> _Task description_:
Using the page on LexCheck file generations, answer the following in brief.
1. At what location are the files stored?
2. Which modification type code do the lexRecords described under "particles.data" have?
3. What is the stated usage of "notBaseForm.data"?

+++ Text passage

LexCheck

LexCheck: File Generations

This page describes files that are needed in the LexCheck APIs as well as in Lexicon LMW candidate list generation and annual release validation. These files are stored at ${LC_PROC}/data/Files

  • prepositions.data
    • Description: prepositions are lexRecord with POS=prep.
    • Usage: used to check the syntax (grammar) and content of LEXICON (that use preposition in the code)
    • Source: prepositions (POS) retrieved from LEXICON annual release
    • Program: ${LC_PROC}/bin/GetFilesFromLexicon 1,2 11,12
    • APIs Used:
      • LexCheck
      • LexCrossCheck
      • ToXmlFromTextFile
      • ValidateContentFromTextFile
      • ValidateSyntaxFromTextFile

      • ToJavaObjApi

  • particles.data
    • Description: Adverbial particles are lexRecords with POS of adverb and have code of modification_type=particle
    • Usage: used to check the syntax (grammar) and content of LEXICON (for verb particle construction)
    • Source: Adverbial particles retrieved from LEXICON annual release
    • Program: ${LC_PROC}/bin/GetFilesFromLexicon 3 13
    • Program/APIs Used:
      • LexCheck
      • LexCrossCheck
      • ToXmlFromTextFile
      • ValidateContentFromTextFile
      • ValidateSyntaxFromTextFile

      • ToJavaObjApi

  • irregExceptions.data
    • Description: If a lexical record have irreg variants, all base forms (citation and spVars) should have irreg. This file includes those records with exceptions. This file include a EUI list for all records that not all base forms have irreg variants (when code irreg exists)
    • Usage: Used to validate the irreg content of Lexicon
    • Source: This list is updated during the Lexicon annual release validation and generation. Please refer to Lexicon validation, 3. Check Contents: irregException.data for details.
    • APIs Used:
      • LexCheck
      • ValidateContentFromTextFile
        => Check content with irreg

  • dupRecExceptions.data
    • Description: Two records with same base forms and categories are potential duplicated records. This file includes exceptions for different records (EUIs) that have same citation/base form and POS.
    • Usage: Used to filter out exception for duplicated record. For those duplications that are not known exceptions should be fixed in the LexBuild by removing these duplications.
    • Source: This list is updated during the Lexicon annual release validation and generation. Please refer to Lexicon validation, 4. Check Cross-Ref: 2.dup LexRecord for details.
    • APIs Used:
      • LexCrossCheck
        => Cross-reference check on potential duplicated records (that has same citation and POS)

  • notBaseForm.data
    • Description: This list includes invalid LMWs and inflections of LMWs. The expansion of abbreviations or acronyms in LEXICON are used as LMW candidates. During the LexBuild process, Linguists also tag these expansions for invalid LMWs and inflections of LMWs.
    • Usage: Used to filter out invalid LMWs and base forms.
    • Source: This file is updated during the Lexicon annual release validation and generation. Please refer to Lexicon validation, 4. Check Cross-Ref: 3. no EUI for details.
    • APIs Used:
      • LexCrossCheck
        =>Cross-reference check on cross-referenced citation for nom|abb|acr|class_type

  • notLmw.data
    • Description: This list includes invalid LMWs. The expansion of abbreviations or acronyms in LEXICON are used as LMW candidates. During the LexBuild process, Linguists also tag these expansions for invalid LMWs.
    • Usage: Used to filter/tag invalid LMW candidates that were previously evaluated.
    • Source: This file is updated during the Lexicon annual release validation and generation. Please refer to Lexicon validation, 4. Check Cross-Ref: 13. new EUI for details.
    • APIs Used:

++++++
+++ Data extracts

| 46.98 | A | 46.73 | 47.46 | -1.02 ± 0.35 | -0.65 | Cl 44%, Cu 30%, Na 15% |
| 49.85 | A | 49.83 | 49.87 | -0.06 ± 0.03 | -0.03 | Cl 39%, Cu 26%, Na 21% |
| 55.09 | A | 55.33 | 54.94 | 0.55 ± 0.12 | 0.30 | Cu 43%, Cl 35%, Te 20% |
| 61.19 | A | 61.84 | 60.72 | 1.56 ± 0.22 | 0.76 | Cl 45%, Cu 31%, Te 23% |
| 66.29 | A | 66.91 | 65.80 | 1.56 ± 0.13 | 0.70 | Cu 64%, Cl 28% |
| 70.73 | A | 71.38 | 70.16 | 1.70 ± 0.07 | 0.72 | Cu 48%, Cl 28%, Te 18% |
| 78.60 | A | 79.58 | 77.92 | 2.30 ± 0.38 | 0.88 | Cl 47%, Cu 38% |
| 80.49 | A | 82.00 | 79.18 | 3.94 ± 0.16 | 1.46 | Cl 55%, Cu 26%, Na 18% |
| 83.68 | A | 84.96 | 82.57 | 3.33 ± 0.14 | 1.19 | Cl 41%, Cu 25%, Na 17% |
| 89.41 | A | 90.18 | 88.80 | 1.92 ± 0.19 | 0.64 | Cl 54%, Cu 35% |
| 98.25 | A | 98.22 | 98.32 | -0.14 ± 0.07 | -0.04 | Cl 51%, Cu 24%, Na 21% |
| 101.47 | A | 102.93 | 100.09 | 3.96 ± 0.01 | 1.17 | Cl 72% |
| 109.69 | A | 111.27 | 108.26 | 4.19 ± 0.10 | 1.14 | Cl 46%, Cu 43% |
| 121.01 | A | 124.17 | 118.01 | 8.60 ± 0.01 | 2.12 | Cl 49%, Na 31%, Cu 17% |
| 126.02 | A | 129.10 | 123.17 | 8.27 ± 0.10 | 1.96 | Cl 51%, Na 27%, Cu 19% |
| 127.84 | A | 130.51 | 125.34 | 7.21 ± 0.05 | 1.68 | Cl 60%, Na 20%, Cu 17% |
| 131.57 | A | 133.09 | 130.10 | 4.17 ± 0.03 | 0.95 | Cl 66%, Cu 22% |
| 134.89 | A | 136.12 | 133.70 | 3.38 ± 0.02 | 0.75 | Cl 69%, Cu 20% |
| 145.78 | A | 149.05 | 142.58 | 9.03 ± 0.15 | 1.85 | Cl 50%, Cu 43% |
| 149.97 | A | 151.29 | 148.62 | 3.73 ± 0.13 | 0.74 | Cu 61%, Te 37% |
| 162.60 | A | 164.72 | 160.55 | 5.82 ± 0.08 | 1.07 | Cl 62%, Te 16%, Cu 15% |
| 168.00 | A | 170.84 | 165.23 | 7.84 ± 0.12 | 1.39 | Cl 50%, Cu 21% |
| 170.23 | A | 172.21 | 168.26 | 5.51 ± 0.13 | 0.97 | Cl 53%, Cu 27% |
| 173.03 | A | 175.40 | 170.59 | 6.72 ± 0.26 | 1.16 | Cl 76%, Cu 19%; stretches Cu–Cl |
| 184.67 | A | 187.67 | 181.75 | 8.27 ± 0.09 | 1.34 | Cl 78% |
| 185.76 | A | 189.14 | 182.35 | 9.48 ± 0.28 | 1.52 | Na 80%, Cl 19% |
| 197.24 | A | 199.77 | 194.82 | 6.91 ± 0.04 | 1.05 | Cl 79%; stretches Cu–Cl |
| 212.17 | A | 214.48 | 209.86 | 6.46 ± 0.16 | 0.91 | Cl 54%, Cu 32%; stretches Cu–Cl |
| 226.93 | A | 229.67 | 224.15 | 7.71 ± 0.24 | 1.01 | Cl 42%, Na 37%, Cu 21% |
| 228.48 | A | 232.59 | 224.35 | 11.50 ± 0.32 | 1.50 | Cl 54%, Na 40% |
| 235.38 | A | 237.84 | 232.97 | 6.80 ± 0.10 | 0.86 | Cl 70%, Cu 15%; stretches Cu–Cl |
| 241.57 | A | 243.07 | 239.66 | 4.77 ± 0.69 | 0.59 | Cl 68%, Cu 22%; stretches Cu–Cl |
| 246.99 | A | 250.27 | 243.70 | 9.17 ± 0.24 | 1.11 | Cl 59%, Cu 28%; stretches Cu–Cl |
| 251.97 | A | 254.97 | 248.93 | 8.42 ± 0.27 | 1.00 | Cl 75%, Cu 15%; stretches Cu–Cl |
| 252.17 | A | 254.76 | 249.49 | 7.36 ± 0.34 | 0.87 | Cl 72%, Cu 17%; stretches Cu–Cl |
| 256.75 | A | 260.09 | 253.40 | 9.34 ± 0.27 | 1.09 | Cl 68%, Na 25% |
| 263.73 | A | 266.70 | 260.68 | 8.40 ± 0.33 | 0.95 | Cl 69%; stretches Cu–Cl |
| 272.09 | A | 275.38 | 268.72 | 9.31 ± 0.35 | 1.02 | Cl 73%, Na 16%; stretches Cu–Cl |
| 280.88 | A | 282.76 | 278.94 | 5.33 ± 0.22 | 0.57 | Cl 75%, Cu 24%; stretches Cu–Cl |
| 290.09 | A | 293.31 | 286.76 | 9.14 ± 0.40 | 0.94 | Cl 82%, Cu 18%; stretches Cu–Cl |

The slope with pressure (top) and the Grüneisen parameter (bottom) of each mode at Γ of polymorph S777 of Na2Cu4TeCl8. An error bar is half the difference between the slopes from squeezing and from stretching.

The error bars are numerical, and rounded up. They leave out the functional's own error, which is usually the larger, and all effects of temperature.

```
Our DFT code, r²SCAN+rVV10+U with spin, the stress and forces of a strained cell: 15 atoms (P1 at rest), 11×5×4 k-points, 500 eV, 18 s (median of 12 runs) on one NVIDIA GB200 GPU
Our DFT code, r²SCAN+rVV10+U with spin, the forces in the squeezed cell: 15 atoms (P1 at rest), 10×4×4 k-points, 500 eV, 14 s (median of 91 runs) on one NVIDIA GB200 GPU
Our DFT code, r²SCAN+rVV10+U with spin, the forces in the stretched cell: 15 atoms (P1 at rest), 10×4×4 k-points, 500 eV, 14 s (median of 91 runs) on one NVIDIA GB200 GPU
```

## Molecular dynamics of Na2Cu4TeCl8, polymorph S777

Classical molecular dynamics in a learned interatomic potential, by velocity Verlet with stochastic rescaling of the velocities and of the cell, which sample the constant-temperature, constant-pressure ensemble. It asks whether the structure survives heat, where it melts, and how its atoms move. The nuclei are classical, which overstates the heat capacity and the expansion of light or stiffly bound atoms near room temperature, and understates their motion. The potential has no explicit electrons or spins. The runs last tens of picoseconds in small boxes, so surviving them shows that nothing happens quickly, and says nothing of slow decomposition.

### The box

Relaxed again in the learned potential, the cell has 15 atoms, with a = 3.706, b = 9.074 and c = 9.946 Å, α = 93.3°, β = 100.4° and γ = 92.1°. Its volume is 21.870 Å³ per atom, 0.9% more than in r²SCAN+rVV10. This is the smallest cell with its shortest edges, and all directions below refer to it.

| Atom | Element | x | y | z |
| --- | --- | --- | --- | --- |
| 1 | Na | 0.9017 | 0.0803 | 0.8274 |
| 2 | Na | 0.0402 | 0.8467 | 0.1279 |
| 3 | Cl | 0.4692 | 0.9626 | 0.9760 |
| 4 | Cl | 0.3713 | 0.2875 | 0.7483 |
| 5 | Cl | 0.9725 | 0.5729 | 0.9566 |
| 6 | Cl | 0.8373 | 0.0328 | 0.5510 |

++++++

> _Answer_:
1. ${LC_PROC}/data/Files
2. modification_type=particle
3. To filter out invalid LMWs and base forms.